Don’t fear the splinternet.
That’s the advice offered up by Blayne Haggart, Associate Professor in Brock’s Department of Political Science and expert on internet governance.
“Should we fear the splinternet — the breakup of the internet due to states playing a larger role in internet governance? I don’t think so,” says Haggart. “The question we should ask ourselves is not how we can preserve our current global internet, which privileges some things over others and has changed massively since it was created anyway, but how can we make it so the most people have their opinions, rights and values reflected in this ultra-important communications network?”
Haggart, along with co-editors Natasha Tusikov (York University) and Jan Aart Scholte (Leiden University) and a group of global scholars, explores the issue of internet governance in Power and Authority in Internet Governance: Return of the State? published last month by Routledge.
The book follows on a conference organized by Haggart and Tusikov when they were the first internet governance scholars to visit the Käte Hamburger Kolleg Centre for Global Cooperation Research at Germany’s University of Duisberg Essen in 2018-19.
Haggart says fears around the “balkanization” of the internet due to state regulations stem from the misguided notion that the internet is a neutral place, when in fact it is the product of a series of decisions driven by motivations and values that often originate with American-based multinational corporations.
“The concern should not be about whether or not governments should regulate. They have to regulate, because if they’re not going to regulate, someone else is going to do it,” Haggart says. “It would be much more fruitful to leave that debate behind and ask how we want them to regulate, what certain regulations will do and what might be gained or lost from any kind of changes that a government might bring into place.”
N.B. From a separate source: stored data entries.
compound & symmetry & system & method & remark & result & expt. \\
\hline
Mn$_{3}$Cu$_{3}$ZnAl$_{5}$ & P4mm & uniaxial strain ∥ [100]: -1.6% & PBEsol & - & average DOS within approximately ±0.4 eV of the Fermi level 0.433 states/eV per atom; spin polarisation of the electronic states near the Fermi level -17.74 %; largest on-site spin moment 2.332 μB; E$_{strained}$ − E$_{unstrained}$ 1.527 meV atom⁻¹; uniaxial tensile stress (negative in compression) -2.340 GPa & - \\
ordered Ga$_{0.8}$Al$_{0.2}$As$_{0.2}$P$_{0.2}$Sb$_{0.6}$ & Cm & uniaxial strain ∥ [001]: +1.5% & PBE & - & E$_{strained}$ − E$_{unstrained}$ 1.837 meV atom⁻¹; uniaxial tensile stress (negative in compression) 1.488 GPa & - \\
Na$_{4}$Cd$_{2}$CS$_{2}$ & P4/mmm & - & PET-OMat-S (machine-learned potential) & without LO-TO splitting & highest optical phonon frequency at Γ 301 cm^-1 & - \\
Sr$_{2}$CoTeO$_{6}$ & I4/m & - & PBEsol & - & V/N 12.4 Å3/atom & - \\
wurtzite CdSe & P6$_{3}$mc & at 6 GPa & r2SCAN0 & - & calculated electronic band gap 2.92 eV & CdSe (hexagonal, P63mc) at ambient pressure: band gap 1.7 eV \\
InGaAlP$_{3}$ & P3m1 & - & BLYP & - & m$_{h}$* (harmonic average over directions) 0.195 m0 & - \\
diamond cubic Sn & - & - & PBEsol & - & V/N 34.9 Å3/atom & volume 34.19 Å³/atom (diffraction) \\
Li$_{5}$SbO$_{5}$ & C2/m & uniaxial strain ∥ [001]: -3% & GLLB-SC & doubtful & m$_{h}$* (harmonic average over directions) 1.387 m0 & - \\
FePtNi$_{6}$ & Cmcm & - & PBEsol & - & cell length a 7.103 Å; b 10.02 Å; cell parameter along the c axis 5.021 Å; density 11.21 g/cm³; average nearest-neighbour interatomic distance 2.469 Å; minimum first-shell distance around Fe 2.458 Å & - \\
HfTiO4 & Pmc21 & - & LDA & - & formation energy -3.52 eV/atom & HfTiO4 (orthorhombic alpha-PbO2 type, disordered, Pbcn): formation enthalpy -2034 kJ/mol (powder, 298 K, oxide-melt solution calorimetry with tabulated oxide enthalpies) \\
ThBi$_{2}$ & P4/nmm & at 1 GPa & r2SCAN & doubtful & average DOS within approximately ±0.2 eV of the Fermi level 0.376 states/eV per atom & - \\
BaCoWSnO6 & F-43m & - & PBEsol & - & V/N 12.6 Å3/atom & - \\
monoclinic SrHfNi4Si4 (strontium hafnium nickel silicide) & C2/m & - & MACE-MPA-0 (machine-learned potential) & without LO-TO splitting & highest optical phonon frequency at Γ 376 cm^-1 & - \\
PbSi$_{4}$Ge$_{5}$ & Cm & - & PBE & doubtful & average DOS within approximately ±0.2 eV of the Fermi level 0.062 states/eV per atom & - \\
Hf2CN & R-3m & -2% biaxial strain in the (0001) plane & PBEsol & - & strain along the (0001) plane normal 1.254 % & - \\
Ti$_{2}$WAl$_{5}$ & Pmm2 & ε$_{biax}$ = +2% in the (001) plane & PBEsol & - & longest center-to-vertex distance in the Al coordination polyhedron 2.944 Å; strain along the (001) plane normal -2.109 % & - \\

- non-crystalline SiO2 with 4.1 surface OH groups per square nanometer, reaction O-[C3H9Si]* + MoCp2H2 → O-MoH(C5H5)2* + [C3H9Si]H (MoCp2H2 = bis(cyclopentadienyl)dihydridomolybdenum) at a full inhibitor layer of (dimethylamino)trimethylsilane (bound by SiMe3(NMe2) + H* → SiC3H9* + C2H7N; 2.8 per nm²), less one molecule per cell,, lateral cell area: 1.45 nm²: optB88-vdW//r2SCAN+rVV10 (remark: not checked against measurements; from a constrained structure, not a true saddle; one patch of a glass that a learned potential made; the slab has a lower form) apparent activation energy relative to the separated reactants 2.26 eV, ΔE‡ (from the adsorbed state) 3.19 eV
- non-crystalline Al2O3 with 7.2 surface OH groups per square nanometer, reaction O-[C6H15Si]* + MoO2Cl2 → O-MoOCl2(O[C6H15Si])* at a full inhibitor layer of butyl(dimethylamino)dimethylsilane (bound by SiMe2(nBu)(NMe2) + H* → SiC6H15* + C2H7N; 2.7 per nm²), less one molecule per cell,, lateral cell area: 1.11 nm²: optB88-vdW//r2SCAN+rVV10 (remark: not checked against measurements; an unconfirmed saddle; one patch of a glass that a learned potential made; the reference layer relaxed to a lower form; the slab has a lower form) apparent activation energy relative to the separated reactants 0.23 eV, ΔE‡ (from the adsorbed state) 1.21 eV
- clean W(110), reaction WOCl4 → WOCl3* + Cl* at a full inhibitor layer of butanethiol (bound by BuSH → C4H9* + S* + ½ H2; 2.7 per nm²), lateral cell area: 1.48 nm²: rev-vdW-DF2//r2SCAN+rVV10 (remark: not checked against measurements; an unconfirmed saddle; the inhibitors move aside, over an unknown barrier; the top may be a constrained point on the way into the layer) apparent activation energy relative to the separated reactants -0.74 eV
- amorphous Si3N4 with 4.3 NH2 and 4.3 NH per 100 Å² of surface, reaction [C6H4N3]* + Ru(EtCp)2 → EtCp* + [C6H4N3]Ru(EtCp) (Ru(EtCp)2 = bis(ethylcyclopentadienyl)ruthenium) at a full inhibitor layer of benzotriazole (bound by benzotriazole + NH2* → C6H4N3* + NH3; 3.4 per nm²), lateral cell area: 1.16 nm²: HSE06-D3(BJ)//r2SCAN+rVV10 (remark: not checked against measurements; from a constrained structure, not a true saddle; its edge-sharing tetrahedra may be unusually reactive; one patch of a glass that a learned potential made; the slab has a lower form) apparent activation energy relative to the separated reactants 8.60 eV, ΔE‡ (from the adsorbed state) 9.34 eV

* YC2O4Br3 (space group C2/m, monoclinic): r2SCAN+rVV10 density ρ 3.04 g/cm³, E_coh per atom 5.17 eV per atom
* YbP2O4Cl (space group Pmmm, orthorhombic): the Hubbard-I limit (on PBEsol, with multiplets scaled to measurement) E_CT (VB → 4f) 2.3 eV, lanthanide valence in the Hubbard-I approximation 3
* NiMnS2 (space group Pmc21): r2SCAN+rVV10 magnetic moment per atom 0.75 μB per atom
* Pr2Co13B4 (space group P-6m2, hexagonal): GGA-PBE ΔH_f -0.20 eV per atom
* ScMn6Ga2Sn4 (space group P6/mmm, hexagonal): r²SCAN average volume per atom 18.1 Å³/atom
* Ga3Al2As3Te3 (space group P31m): HSE theoretical energy gap 1.22 eV
* RbBiHf2O6 (space group Amm2, orthorhombic): HSEsol ΔH_f -2.76 eV per atom
* BaSi3 (space group I4/mmm, tetragonal): r²SCAN average volume per atom 22.3 Å³/atom
* Ba3NiPuO6 (space group R-3c, rhombohedral): r²SCAN ΔH_f -2.74 eV per atom
* RbInTe2 (space group I4/mcm, tetragonal): r2SCAN+rVV10 ΔH_f -0.90 eV per atom
* MnCrS2 (space group P-4m2, tetragonal): r²SCAN density ρ 3.45 g/cm³, ΔE vs. competing phases 131 meV atom⁻¹, E_coh per atom 4.04 eV per atom, Fermi-level density of states 0.45 per eV per atom
* CsBaInThTe5 (space group Cmc21, orthorhombic): HSE theoretical smallest valence-to-conduction band separation at the same k-point 1.55 eV
* NiAs-type barium oxide: HSE ΔH_f -2.53 eV per atom [observed: BaO (cubic, Fm-3m): formation enthalpy -2.84 eV/atom (298 K)]
* TlAgPbTe2 (space group R-3m, rhombohedral): r2SCAN+rVV10 density ρ 8.23 g/cm³, ΔE vs. competing phases 38 meV atom⁻¹, E_coh per atom 3.03 eV per atom
* LaLuO3 (lanthanum lutetium oxide) (space group R3c, rhombohedral): PBEsol, at the ground state's structure estimated depth of the Ce³⁺ 5d level below the conduction band edge 0.32 eV
* RbAu(IO3)4 (space group C2, monoclinic): GGA-PBE theoretical energy gap 2.22 eV [observed: band gap 2.5 eV]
Simulation summary

HSE06 predicts that MoNbW₄ (space group C2/m, monoclinic) has a B0 of 300 GPa.
GGA-PBEsol gives Co₂GeLaSi (space group I4mm, tetragonal) a B0 of 128 GPa.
First-principles data

We ran HSE on Li2In2Se3Te (C2, no. 5) and found that its computed band-gap energy is 2.4 eV. We ran HSE on NaInSnF6 (P312) (+0.5% biaxial strain in the (0001) plane) and found that its computed band-gap energy is 4.4 eV.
Mg2Hg2Se3Te in R3m, +2% biaxial strain in the (11-20) plane | DFT-PBEsol | V/N 30 Å3/atom
Mg₂HgZnTe₄ (magnesium mercury zinc telluride) in I4̄2m | DFT-PBEsol | ΘD (elastic) 172.3 K
Zr₄GaZnC₂ (zirconium gallium zinc carbide) in P6̄m2 | DFT-PBEsol | V/N 17 Å3/atom
intermetallic InLa₂ in Cmcm | DFT-PBEsol | formation energy from the elements -0.3 eV atom⁻¹
Cs₂TiF₄Cl₂ in C2/m, at 3 GPa | DFT (r2SCAN) | theoretical direct gap Eg,dir 3.559 eV
ordered Sc₀.₅In₀.₅N in Cmmm | PET-OMAD-S (machine-learned potential) | K0 181 GPa
CsRbPdH4 in Pmmm | WC | frequency of the lowest Γ-point optical mode (negative values denote imaginary frequencies) 49.03 cm⁻¹
SrPt₆B₂ (strontium platinum boride) in P6/mmm | DFT-PBEsol | K0 180 GPa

Haggart points to a chapter in the book by Niels ten Oever of the University of Amsterdam that outlines the balance required between the engineering side of the internet, which focuses on interconnection and interoperability, and the human side of the internet, which also extends beyond the technology.
“What Niels points out is that the ability to communicate is an important value, but it exists in tension with all sorts of other things that states have to worry about, such as social stability and economic performance,” says Haggart. “The problem is that considering the function of society when regulating the internet means that you may have to limit interconnection and interoperability in some way.”
According to Haggart, the idea that internet regulation is itself authoritarian when done by the state is generally misguided.
“I’ve become increasingly concerned — and I think this is probably shared by my co-editors — that there tends to be a vilification or simplification with respect to authoritarian governments and internet governance,” says Haggart. “We wanted to talk to some people who actually know how authoritarian governments regulate the internet.”
What the research showed was that many of the challenges that democratic states face, especially around attempting to regulate platforms, are shared by the more authoritarian regimes of China and Russia, in part because even large fines have not deterred platforms like Facebook and Google from changing their business models, driven by engagement.
“People in internet governance are becoming increasingly concerned with human rights and how we incorporate human rights into internet governance from the network level to dealing with data, dealing with platforms, dealing with speech and content,” says Haggart. “It’s a really tough question and it’s important to know that there is no right answer, but if you want to deal with the fallout that comes from maximizing interconnection and interoperability at all costs, governments have to be involved.”